Two strings S and T are special-equivalent if after any number of moves, S == T.
A move consists of choosing two indices i and j with i % 2 == j % 2, and swapping S[i] with S[j].
Now, a group of special-equivalent strings from A is a non-empty subset S of A such that any string not in S is not special-equivalent with any string in S.

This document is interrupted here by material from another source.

Computed values

[r2SCAN-D4//ωB97X-D3(BJ)] the gas-phase dissociative electron attachment e⁻ + Ni(OMe) → Ni⁻ + OCH3 (remark: not checked against measurements): thermochemical threshold energy at 0 K = 1.79 eV
[B2GP-PLYP-D3(BJ)//ωB97X-D3(BJ)] dissociative attachment of a free electron to MoO(NH2) (gas phase, products Mo(NH2)⁻ and O) (remark: not checked against measurements): thermochemical threshold energy at 0 K = 6.24 eV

Return the number of groups of special-equivalent strings from A.
Example 1:
Input: [“a”,”b”,”c”,”a”,”c”,”c”]
Output: 3
Explanation: 3 groups [“a”,”a”], [“b”], [“c”,”c”,”c”]
Example 2:
Input: [“aa”,”bb”,”ab”,”ba”]
Output: 4
Explanation: 4 groups [“aa”], [“bb”], [“ab”], [“ba”]
Example 3:
Input: [“abc”,”acb”,”bac”,”bca”,”cab”,”cba”]
Output: 3
Explanation: 3 groups [“abc”,”cba”], [“acb”,”bca”], [“bac”,”cab”]
Example 4:
Input: [“abcd”,”cdab”,”adcb”,”cbad”]
Output: 1
Explanation: 1 group [“abcd”,”cdab”,”adcb”,”cbad”]
Note:
1 <= A.length <= 1000
1 <= A[i].length <= 20
All A[i] have the same length.
All A[i] consist of only lowercase letters.
Solution
Thought: we only need to find the number of groups special permutations of the given string:
if two strings have all odd digits equivalent, and all even digits equivalent, they are in the same group.
class Solution {
public int numSpecialEquivGroups(String[] A) {
Set<String> set = new HashSet<>();
for (String s: A) {
int[] odd = new int[26];
int[] even = new int[26];
for (int i = 0; i < s.length(); i++) {
int index = s.charAt(i)-`a`;
if (i%2 == 1) odd[index]++;
else even[index]++;
}
String record = Arrays.toString(odd) + Arrays.toString(even);
set.add(record);
}
return set.size();
}
}